• [Try it]: List every different word or phrase that stands in double quotation marks in the forum thread on torsors below, giving each one once in order of first appearance.

• [Source extract]:
----------

The vector division notation is, similarly, encoding a g-torsor in precisely the same way as length units are.
The examples so far are all torsors with abelian groups, but specifying position both requires choosing an origin and a length unit. The group of this torsor is a suitable semidirect product between translation and scaling, which gives a non-abelian group.
Most of the time we just implicitly choose a trivialization, which often causes confusion because it identifies objects with operations on them, e.g. conflating vectors as positions with vectors as translations. The author's treatise on problems with geometric algebra [1] even brings up this point!
I do know about torsors actually but I didn't think to link it from there. I guess I don't find the term very useful; it feels like things are still hard to think about even after you know it's a torsor!---but also, I think I need to get more familiar with the concept, because the other commenter on here who described my basis-logarithm as a "GL(V)-torsor" really said it much more succinctly than what I was hacking out manually.
Regardless of the terminology, I thought it was interesting because I have never seen the logarithm thought about in that way.
Thanks for the article. I do think your more elementary approach is good pedagogy since the subject is so broadly familiar already. I just like torsors, since they elegantly encode the "arbitrary choice" needed to deal with lots of objects.
Using the term "torsor" for that mathematical concept has been a very bad choice, both because the concept does not have any obvious relationship with the meaning of the word and because the word "torsor" had already been used for a very long time in classical mechanics for a very different concept, i.e. for the quantity that must be null for a rigid body to stay in equilibrium (i.e. the pair of a resultant force and a resultant torque).
Unfortunately, in mathematics there already is a long tradition of reusing common words to designate concepts that have no relationship whatsoever with the original meanings of those words. This obfuscates the content of many mathematical books or research papers, because even when they state trivial facts the statements are opaque for those unfamiliar with the specific jargon used in that niche branch of mathematics.
Words happen more than they are chosen, cf. "computer". The term "torsor" in this sense likely comes from the French "torseur" [0], which was used to describe rigid-body motions via a fundamental screw-like action.

----------

• [Available data]:
Simulation summary

Ga2InB3Sb6 [R3, no. 146], under an applied pressure of 3 GPa; rev-vdW-DF2; ρ_calc 6.283 g/cc; nearest-neighbor distance averaged over all atoms 2.194 Å; average distance from the Sb site to the atoms in its nearest-neighbour shell 2.264 Å
GaAl2 [Cmcm, no. 63]; DFT-r2SCAN; ρ_calc 4.219 g/cc; nearest-neighbor distance averaged over all atoms 2.801 Å; length of lattice vector a 3.891 Å; lattice constant b 12.42 Å; unit-cell parameter c 4.030 Å; mean distance d_avg of the 12 nearest atoms from the Ga site 2.851 Å
W4Nb [I4/mmm]; DFT-PBE; ρ_calc 16.69 g/cc; nearest-neighbor distance averaged over all atoms 2.761 Å; length of lattice vector a 3.201 Å; unit-cell parameter c 16.08 Å; mean distance d_avg of the 14 nearest atoms from the Nb site 2.975 Å
rock-salt silver monofluoride, under biaxial strain of +0.75% in the (001) plane; DFT-PBE; ρ_calc 6.642 g/cc; nearest-neighbor distance averaged over all atoms 2.481 Å; shortest bond length from Ag to its first coordination sphere 2.481 Å; first-shell Ag bond distance (max.) 2.528 Å; strain perpendicular to the (001) plane -1.156 %; vs lab value: unstrained AgF (Fm-3m): density 7.076 g/cm³ (293 K)
MoWS4 [P-6m2]; rVV10; ρ_calc 6.081 g/cc; nearest-neighbor distance averaged over all atoms 2.438 Å; length of lattice vector a 3.214 Å; unit-cell parameter c 12.45 Å; mean distance d_avg of the 3 nearest atoms from the S site 2.438 Å
LiTi2Se4 [Fd-3m]; DFT-PBEsol; ρ_calc 4.766 g/cc; nearest-neighbor distance averaged over all atoms 2.448 Å; length of lattice vector a 10.53 Å; mean distance d_avg of the 4 nearest atoms from the Se site 2.523 Å
CrVO3 [R3c, no. 161]; DFT-PBE; ρ_calc 5.065 g/cc; nearest-neighbor distance averaged over all atoms 1.988 Å; length of lattice vector a 5.038 Å; unit-cell parameter c 13.51 Å; mean distance d_avg of the 6 nearest atoms from the V site 2.011 Å
YAl3N4 [Pm-3m, no. 221]; DFT-PBEsol; ρ_calc 4.552 g/cc; nearest-neighbor distance averaged over all atoms 2.176 Å; length of lattice vector a 4.351 Å; mean distance d_avg of the 6 nearest atoms from the Al site 2.176 Å
GeO2 (germanium oxide) [C2/c, no. 15]; DFT-PBEsol; ρ_calc 3.687 g/cc; nearest-neighbor distance averaged over all atoms 1.737 Å; length of lattice vector a 9.183 Å; lattice constant b 4.965 Å; unit-cell parameter c 9.051 Å; conventional unit cell angle β 114.0 deg; vs lab value: GeO2 (phase not stated): density 4.25 g/cm³
ordered SnSr0.5Ca0.5Ti2O6 [I4/mmm, no. 139]; DFT (LDA); ρ_calc 5.435 g/cc; nearest-neighbor distance averaged over all atoms 2.060 Å; length of lattice vector a 5.452 Å; unit-cell parameter c 15.39 Å; mean distance d_avg of the 12 nearest atoms from the Sn site 2.761 Å
Sc2CO [P-6m2, no. 187]; DFT-PBE; ρ_calc 3.447 g/cc; nearest-neighbor distance averaged over all atoms 2.201 Å; length of lattice vector a 3.812 Å; unit-cell parameter c 4.513 Å; mean distance d_avg of the 5 nearest atoms from the Sc site 2.223 Å
AlBNP [P3m1]; DFT-PBEsol; ρ_calc 3.006 g/cc; nearest-neighbor distance averaged over all atoms 1.766 Å; length of lattice vector a 3.155 Å; unit-cell parameter c 5.305 Å; mean distance d_avg of the 3 nearest atoms from the Al site 1.905 Å
SrPbTiSnO6 [Pmm2, no. 25]; DFT (LDA); ρ_calc 7.402 g/cc; nearest-neighbor distance averaged over all atoms 2.046 Å; length of lattice vector a 5.557 Å; lattice constant b 5.566 Å; unit-cell parameter c 4.043 Å; mean distance d_avg of the 12 nearest atoms from the Pb site 2.836 Å
CoPd [R-3m, no. 166]; DFT-PBE; ρ_calc 10.27 g/cc; nearest-neighbor distance averaged over all atoms 2.649 Å; length of lattice vector a 2.679 Å; unit-cell parameter c 12.90 Å; mean distance d_avg of the 12 nearest atoms from the Pd site 2.664 Å
CaSc2HfO6 [R32, no. 155]; DFT-PBE; ρ_calc 5.343 g/cc; nearest-neighbor distance averaged over all atoms 2.038 Å; length of lattice vector a 5.614 Å; unit-cell parameter c 13.82 Å; mean distance d_avg of the 6 nearest atoms from the Sc site 2.109 Å
Ta2NbWS8 [P2/m, no. 10]; DFT-PBE; ρ_calc 6.384 g/cc; nearest-neighbor distance averaged over all atoms 2.422 Å; length of lattice vector a 6.189 Å; lattice constant b 3.310 Å; unit-cell parameter c 11.37 Å; conventional unit cell angle β 90.10 deg
SnMoS4 [P-6m2, no. 187]; r2SCAN+D3(BJ); ρ_calc 4.737 g/cc; nearest-neighbor distance averaged over all atoms 2.496 Å; length of lattice vector a 3.375 Å; unit-cell parameter c 12.19 Å; mean distance d_avg of the 6 nearest atoms from the Sn site 2.538 Å
SnSSe [R3m, no. 160]; PBE+D3(BJ); ρ_calc 5.647 g/cc; nearest-neighbor distance averaged over all atoms 2.706 Å; length of lattice vector a 3.721 Å; unit-cell parameter c 16.91 Å; mean distance d_avg of the 6 nearest atoms from the Sn site 2.722 Å
KLaBiTaO6 [P4mm, no. 99]; DFT-PBE (remark: doubtful); ρ_calc 6.646 g/cc; unit-cell parameter c 10.20 Å
LaLuO3 (lanthanum lutetium oxide) [P3m1, no. 156]; DFT-PBE; ρ_calc 8.209 g/cc; length of lattice vector a 3.754 Å; unit-cell parameter c 5.999 Å; mean distance d_avg of the 4 nearest atoms from the Lu site 2.172 Å
SnCdZn2O4 [Pm, no. 6]; DFT-PBEsol; ρ_calc 6.546 g/cc; nearest-neighbor distance averaged over all atoms 2.034 Å; length of lattice vector a 5.357 Å; lattice constant b 3.260 Å; unit-cell parameter c 6.187 Å; conventional unit cell angle β 91.17 deg
D022 tantalum trialuminide [I4/mmm, no. 139]; DFT-PBEsol; ρ_calc 6.971 g/cc; nearest-neighbor distance averaged over all atoms 2.709 Å; length of lattice vector a 3.831 Å; unit-cell parameter c 8.502 Å; mean distance d_avg of the 12 nearest atoms from the Al site 2.810 Å; vs lab value: density 6.92 g/cm³ (X-ray density), a = 3.84, c = 8.56 Å (DO22)
B32 lithium aluminide; DFT-PBEsol; ρ_calc 1.768 g/cc; nearest-neighbor distance averaged over all atoms 2.745 Å; length of lattice vector a 6.340 Å; mean distance d_avg of the 8 nearest atoms from the Al site 2.745 Å; vs lab value: density 1.725 g/cm³ (δ, cubic), a = 6.36 Å
Li2BiNbO6 [Amm2, no. 38]; DFT-PBE; ρ_calc 4.447 g/cc; nearest-neighbor distance averaged over all atoms 1.942 Å; length of lattice vector a 5.890 Å; lattice constant b 6.777 Å; unit-cell parameter c 7.705 Å; mean distance d_avg of the 5 nearest atoms from the Bi site 2.102 Å
ordered GaSb0.75P0.25 [P-43m, no. 215]; DFT-PBE; ρ_calc 5.123 g/cc; nearest-neighbor distance averaged over all atoms 2.537 Å; length of lattice vector a 6.026 Å; mean distance d_avg of the 4 nearest atoms from the Sb site 2.662 Å
HgZrNSb [P3m1]; DFT-PBE; ρ_calc 6.570 g/cc; nearest-neighbor distance averaged over all atoms 2.310 Å; length of lattice vector a 4.619 Å; unit-cell parameter c 5.849 Å; average distance from the Zr site to the atoms in its nearest-neighbour shell 1.875 Å
AuPdAl4 [Cccm, no. 66]; DFT-PBEsol; ρ_calc 6.913 g/cc; nearest-neighbor distance averaged over all atoms 2.635 Å; length of lattice vector a 5.217 Å; lattice constant b 8.724 Å; unit-cell parameter c 8.683 Å; mean distance d_avg of the 10 nearest atoms from the Pd site 2.641 Å
LiAuBr2 [R-3m, no. 166]; DFT-r2SCAN; ρ_calc 6.664 g/cc; nearest-neighbor distance averaged over all atoms 2.805 Å; length of lattice vector a 4.032 Å; unit-cell parameter c 19.32 Å; mean distance d_avg of the 6 nearest atoms from the Li site 2.779 Å
Zn3As2 (trizinc diarsenide) [P4_2/nmc, no. 137]; DFT-PBEsol; ρ_calc 5.771 g/cc; nearest-neighbor distance averaged over all atoms 2.440 Å; length of lattice vector a 8.279 Å; unit-cell parameter c 11.62 Å; average distance from the As site to the atoms in its nearest-neighbour shell 2.492 Å; vs lab value: density 5.578 g/cm³ (D5_9, tetragonal), a = 8.32, c = 11.76 Å (Zn3P2 type)
Cu6InSn [P4/mmm, no. 123]; DFT-PBE; ρ_calc 8.783 g/cc; nearest-neighbor distance averaged over all atoms 2.728 Å; length of lattice vector a 3.902 Å; unit-cell parameter c 7.635 Å; mean distance d_avg of the 12 nearest atoms from the Cu site 2.739 Å
Ga3P2As [I-4m2, no. 119]; DFT-PBEsol; ρ_calc 4.581 g/cc; nearest-neighbor distance averaged over all atoms 2.376 Å; length of lattice vector a 3.899 Å; unit-cell parameter c 16.50 Å; mean distance d_avg of the 4 nearest atoms from the Ga site 2.386 Å
NaInW2O8 (sodium indium double tungstate) [I-4, no. 82]; DFT-r2SCAN; ρ_calc 7.331 g/cc; nearest-neighbor distance averaged over all atoms 1.895 Å; length of lattice vector a 5.107 Å; unit-cell parameter c 11.00 Å; mean distance d_avg of the 8 nearest atoms from the In site 2.306 Å; vs lab value: NaInW2O8 (P2/c): density 7.14 g/cm³ (X-ray density, X-ray diffraction)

----------

• [Written response]: The words and phrases in double quotation marks are "GL(V)-torsor", "arbitrary choice", "torsor", "computer" and "torseur".